The pair’s ranging behavior could be attributed to the lack of economic data and the lower liquidity of the summer. We could see this kind of movement again as there’s really nothing of interest on the economic calendar again. Watch the previous day’s highs and lows, as they could hold today.

Well, well, well… Look who has come back from the dead! The Aussie gave a rare showing of strength yesterday as it ended stronger against both the dollar and the yen. What’s up with that?!

It seems Aussie bulls have China to thank for the rally. Analysts attribute the rise in the comdoll to the continued decline in Chinese interbank interest rates, which helped restore confidence in the markets and revived demand for commodities.

In other news, Julia Gillard was ousted by Kevin Rudd, who was just sworn in as the new Prime Minister. He was reinstated after a party room coup, as Gillard’s public support has declined over time. So far, the markets seem to be taking Rudd’s return as the PM well, as the Aussie is off to a strong start today. But is this something that will continue to fuel the Aussie’s rally? Only time will tell!
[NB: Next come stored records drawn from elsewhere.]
Approximate values from a learned model for real and hypothetical materials:

ML-r²SCAN+rVV10 run on a-Si₆₄Se₂₀Sb₁₆ (remark: a learned potential made the glass) finished: Young's modulus of elasticity = 58 GPa
ML-DFT-r2SCAN run on (102) BaIn₃Mg surface (I4̄m2, tetragonal) finished: workfunction = 3.49 eV
ML-r²SCAN with HSE06 band edges run on ScAu/c-BN(001) Schottky junction (remark: this method failed a lab check) finished: barrier height ΦBn = 3.22 eV
ML-DFT-r2SCAN run on Ti (titanium) (P6₃/mmc, hexagonal), Cr as a dilute alloying solute finished: E_sol relative to the pure solute element = 0.58 eV
ML-r²SCAN+rVV10 run on Cs₁₃F₁₇H₂Sb₂ (C2/c, monoclinic) finished: shear modulus = 9.8 GPa
ML-DFT-r2SCAN run on (001) IrPt₅₆Rh₁₅ surface (C2/m, monoclinic) finished: NH₃ adsorption energy (r2SCAN) = -1.40 eV
ML-r²SCAN+rVV10 with HSE06 band edges run on film of F4̄3m ZnTe(100) on C2/m Al₂O₃(100) finished: VBO (ZnTe relative to Al₂O₃) = 3.75 eV
ML-r²SCAN+rVV10 run on C13H15P3S (Cc) finished: mh = 9.8 mₑ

Output of a DFT surrogate for real and hypothetical materials (not simulated directly)

## orthorhombic CaNb$_2$O$_4$(001) surface (Pmna), from the bulk band edges
ML-r2SCAN results
ionization energy: 2.69 eV

## triclinic C$_{11}$H$_{13}$N$_5$O$_5$(120) surface (P1), from the bulk band edges
ML-r2SCAN results
ionization energy: 5.93 eV

## AsGeTe3 (P-31m), (0001) surface, from the bulk band edges
ML-HSE06 results
ionization energy: 4.92 eV

## triclinic CuSc$_2$Hf$_2$N$_5$(110) surface (P$\bar{1}$), from the bulk band edges
ML-r2SCAN results
ionization energy: 3.86 eV

## LaVPdO6 (P-31c), (21-31) surface, from the bulk band edges
ML-HSE06 results
ionization energy: 7.50 eV

## monoclinic K$_2$(OH)Br(201) surface (P2$_1$/m), from the bulk band edges
ML-r2SCAN results
ionization energy: 5.29 eV

## monoclinic RbNbO$_2$F$_2$(100) surface (Pc), from the bulk band edges
ML-HSE06 results
ionization energy: 5.53 eV

## trigonal BiMgIO$_6$(0001) surface (P312), from the bulk band edges
ML-r2SCAN results
ionization energy: 5.39 eV

## monoclinic Re$_2$SeS$_3$(40$\bar{1}$) surface (C2/m), from the bulk band edges
ML-r2SCAN+rVV10 results
ionization energy: 5.36 eV

## triclinic C$_2$H$_4$PdN$_8$O$_2$(100) surface (P$\bar{1}$), from the bulk band edges
ML-r2SCAN+rVV10 results
ionization energy: 6.01 eV

## rhombohedral Ba$_2$SrB$_6$O$_{12}$(10$\bar{1}$10) surface (R$\bar{3}$c), from the bulk band edges
ML-HSE06 results
ionization energy: 7.38 eV

## triclinic SrNb$_2$Cu$_3$Ni$_3$O$_{12}$(010) surface (P$\bar{1}$), from the bulk band edges
ML-r2SCAN results
ionization energy: 5.48 eV

## rhombohedral Bi$_{16}$Sc$_{15}$MoO$_{48}$(11$\bar{2}$3) surface (R3), from the bulk band edges
ML-HSE06 results
ionization energy: 4.78 eV

## orthorhombic Cd$_2$BiAsO$_6$(510) surface (Cmc2$_1$), from the bulk band edges
ML-r2SCAN results
ionization energy: 6.61 eV

## Cu2GaSiTe4 (P-1), (001) surface, from the bulk band edges
ML-r2SCAN+rVV10 results
ionization energy: 4.71 eV

## trigonal Mg(OH)$_2$(10$\bar{1}$0) surface (P$\bar{3}$m1), from the bulk band edges
ML-HSE06 results
ionization energy: 6.17 eV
# Surrogate-model predictions for known or invented materials (not first-principles results)

Calculations on BiCl₆Sb in P6̄ with ML-r2SCAN+U shifted to the HSE06 gap yield a refractive index at 589 nm (across c) of 2.2.
Calculations on CuH₈N₂O₈S₂ in P4bm with ML-r2SCAN+U+rVV10 shifted to the HSE06 gap yield an onset of direct absorption at 1 per μm of 4.5 eV.
With ML-r2SCAN meta-GGA, we obtain for B₂Co₃NiSr₂ in P3m1 a rms Fermi velocity of 3.4 ×10⁵ m/s.
With ML-r2SCAN meta-GGA, we obtain for Ho₂PtSi₃ in P6₃/mmc a reflectance (dip in reflectance) of 44 %.
Calculations on Ag2TiSnS4 in Pmn21 with ML-HSE06 hybrid DFT yield a refractive index of 2.8.
Calculations on Al₂InLi₆Rb₃S₉ in Pmm2 with ML-r2SCAN meta-GGA yield a vibrational free energy (100 K) of 40 meV/atom.
With ML-r2SCAN meta-GGA, we obtain for Ag₃O₈Sc₃ in R3̄m a daylight through a 10 nm film of 83 %.
Calculations on Mn₄PPt₁₂ in Im3̄m with ML-r2SCAN meta-GGA yield a rms Fermi velocity of 4.1 ×10⁵ m/s.
With ML-r2SCAN meta-GGA, we obtain for AgPt₂Sr₂ in C2/c a reflectance (550 nm) of 44 %.
With ML-r2SCAN+rVV10, we obtain for Fm3̄m TmN (100)/P6₃/mmc InGaO₃ (101̄2) an interface dipole of -2.0 eV.
With ML-r2SCAN shifted to the HSE06 gap, we obtain for Ag₄CuGd₃O₁₈Ti₂W₂ in R3 a refractive index at 589 nm of 2.6.
Calculations on MoNi₈ in I4/mmm with ML-r2SCAN meta-GGA yield a size of the spin polarisation at Fermi level of 49 %.
With ML-r2SCAN+rVV10 with HSE06 band edges, we obtain for Cmcm Y₃Ge₄ (001)/R3̄m Sr₃P₂O₈ (0001) (remark: this method failed a lab check) a hole barrier of 5.3 eV.
Calculations on Ba₂FeH₆ in Fm3̄m with ML-r2SCAN meta-GGA yield a reflectance below the gap of 0.12.
With ML-r2SCAN+rVV10, we obtain for KLi₂PS₄ in I4̄2m a cohesive energy of 3.6 eV/atom.
With ML-r2SCAN with spin–orbit coupling, we obtain for Na5Be2GaO6 in Cmc21 a valence spin splitting of 0.0 meV.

# A fitted model's guesses for materials that may not exist (not calculations)

ML-HSE run on Cu3Ni3Te8 in R-3m finished: estimated energy gap = 0.00 eV
ML-DD-RSH-CAM with spin-orbit coupling run on ZrMn2Ca2Se5 in C2/m finished: estimated energy gap = 0.96 eV
ML-HSE run on KBrI3 in P1 finished: estimated energy gap = 2.19 eV
ML-HSE run on LaHI2 in R3m finished: estimated energy gap = 3.98 eV
ML-HSE run on Y2ScAlO6 in R3 finished: estimated energy gap = 6.50 eV
ML-HSE run on RbCaBr3 (rubidium calcium tribromide) in Pnma finished: estimated energy gap = 5.87 eV
ML-HSE run on Sr4AsS2Cl in I4/mmm finished: estimated energy gap = 1.88 eV
ML-HSE run on CrCa2N3 in P-1 finished: estimated energy gap = 2.00 eV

Estimates, from a fitted model

Each compound, then its ML-estimated C11 [GPa]
Al0.8Co6.32W0.836Ti0.044: 270
Al0.25Ga0.75Se: 100
Ba0.604Eu0.387Sn0.404Hf0.606O2.97: 260
V0.5Cr0.5: 310
Co4Li3Rb4Br3O15: 73
Zn0.75Br0.25: 65
KSrF3: 90
Cu2AlBa: 110
O2PtZn: 260
Dy2C2O7: 220
LuSi2Ni2C [I4/mmm, tetragonal]: 260
Ga0.8Pb0.2: 63
AlCl5Rb2: 21
SrMgC2O6 [R-3, rhombohedral]: 190
Co1.67Ni0.33O: 230
Na6Sr3Nb2CuO12: 150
Values estimated by a neural network for possibly hypothetical materials (not simulated directly)

[ML-r²SCAN] Co2In2PdO8 in C2/m: bulk modulus B = 155 GPa
[ML-r2SCAN+rVV10] monoclinic C₂H₆N₄NbO₄P in C2/c: bulk modulus B = 27.4 GPa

crystal  symmetry  case  method  remark  result
Ca15PoS14  #164  at 300 K  ML-r2SCAN  -  isotopically pure lattice thermal conductivity 6 W/mK
KTi2(AsO4)3  #167  -  ML-HSE06  -  predicted bandgap energy 4.6 eV
Sc2MgS  #160  (0001)-oriented surface  ML-r2SCAN+rVV10  -  surface energy per unit area 1.1 J/m2
Ba4NiSn8Ge4Pt3  R32  -  ML-r2SCAN  -  bare plasma frequency ωpl 2.7 eV
amorphous Ga0.34Zn0.29Al0.28Si0.09O1.4  -  -  ML-r2SCAN+rVV10  a learned potential made the glass  Young modulus 106 GPa
crystalline SrAgC2 on an amorphous ZrO2 substrate  -  -  ML-r2SCAN  a learned potential made the glass  work per unit area to separate the interface without relaxation 2.1 J/m2
ZnS0.25Se0.6875Te0.0625/AlAs1−xPx (x = 0.375) heterojunction, coherently strained to (110)-oriented In0.25Ga0.75As  -  -  ML-HSE06+SOC  this method failed a lab check  VBO (ZnS0.25Se0.6875Te0.0625 relative to AlAs0.625P0.375) -0.4 eV
NaLaScSbTe6  #4  temperature: 300  ML-r2SCAN  -  κL (avg., isotopically pure, 300 K, r2SCAN-BTE) 0.7 W/mK
NASICON-type KHf2(PO4)3  -  -  ML-HSE06  -  high-frequency relative permittivity 2.6
KYS2  R-3m  (10-14) surface  ML-r2SCAN+rVV10  -  IP 5.0 eV
Zr2TaSn6C6  P4/nmm  -  ML-r2SCAN  -  E_f -0.1 eV atom⁻¹
β-AlInxGa1−xO3 (x = 0.25)/β-AlInxGa1−xO3 (x = 0.5) heterojunction, coherently strained to (−201)-oriented β-Al0.75In0.5Ga0.75O3  -  -  an ML model of a dielectric-dependent hybrid+SOC  this method failed a lab check  CBO (β-AlIn0.5Ga0.5O3 relative to β-AlIn0.25Ga0.75O3) -0.2 eV
Zn2Ge3  #164  (01-11)-oriented surface  ML-r2SCAN  -  vacuum work function 4.4 eV
amorphous Ge0.46Zn0.32In0.11Al0.11O1.57  -  -  ML-r2SCAN+rVV10  a learned potential made the glass  formation energy E_f -1.9 eV atom⁻¹
InPO4  C2/c  -  ML-HSE06 with spin-orbit coupling where it matters, over all directions  -  average electron effective mass 0.4 m_0
MgCoFe2Zr3(PO4)6  #1  -  ML-r2SCAN+U  -  predicted bandgap energy 2.7 eV
t-ZrO2(101)/WSe2(0001) heterojunction  -  -  ML-r2SCAN+rVV10 with HSE06 band edges  -  VBO (ZrO2 relative to WSe2) -2.9 eV
interface between Pd(111) and NbC(001) (rock salt type)  -  -  ML-r2SCAN+rVV10  this method failed a lab check  interface separation energy 3.2 J/m2
YZr3FeCo2Ge4  #12  -  ML-r2SCAN  -  predicted bandgap energy 0.0 eV
Tl3Sc3PaS8  R-3m  -  ML-r2SCAN+rVV10  -  effective mass of a hole (m*h) 20 m_0
TiY on an amorphous HfSiO4 substrate  -  -  ML-r2SCAN  a learned potential made the glass; this method failed a lab check  effective work function 3.7 eV
TiNi2Ga/InAlP2(001) interface  -  -  ML-r2SCAN  -  interfacial energy 0.3 J/m2
Sr4Al3CrSiNdO14  #1  -  ML-r2SCAN+U and HSE06  -  high-frequency relative permittivity 3.3
Sb  #166  Hf in dilute solid solution  ML-r2SCAN+rVV10  -  enthalpy of dissolution of the solute from its elemental form 0.7 eV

AUD/USD spent a good part of the Tokyo and London sessions above .9300. But all of a sudden, the Aussie crashed during the New York session! AUD/USD dropped from an intraday high of .9339 to finish the day at .9279.

It would seem that the Aussie fell victim to the dollar’s strength which was fueled by better-than-expected data from the U.S.

Given that we still don’t have any data on tap from Australia today, it would do you well to keep tabs on reports from the Aussie’s counterparts. Who knows, they could once again dictate the comdoll’s price action. Good luck!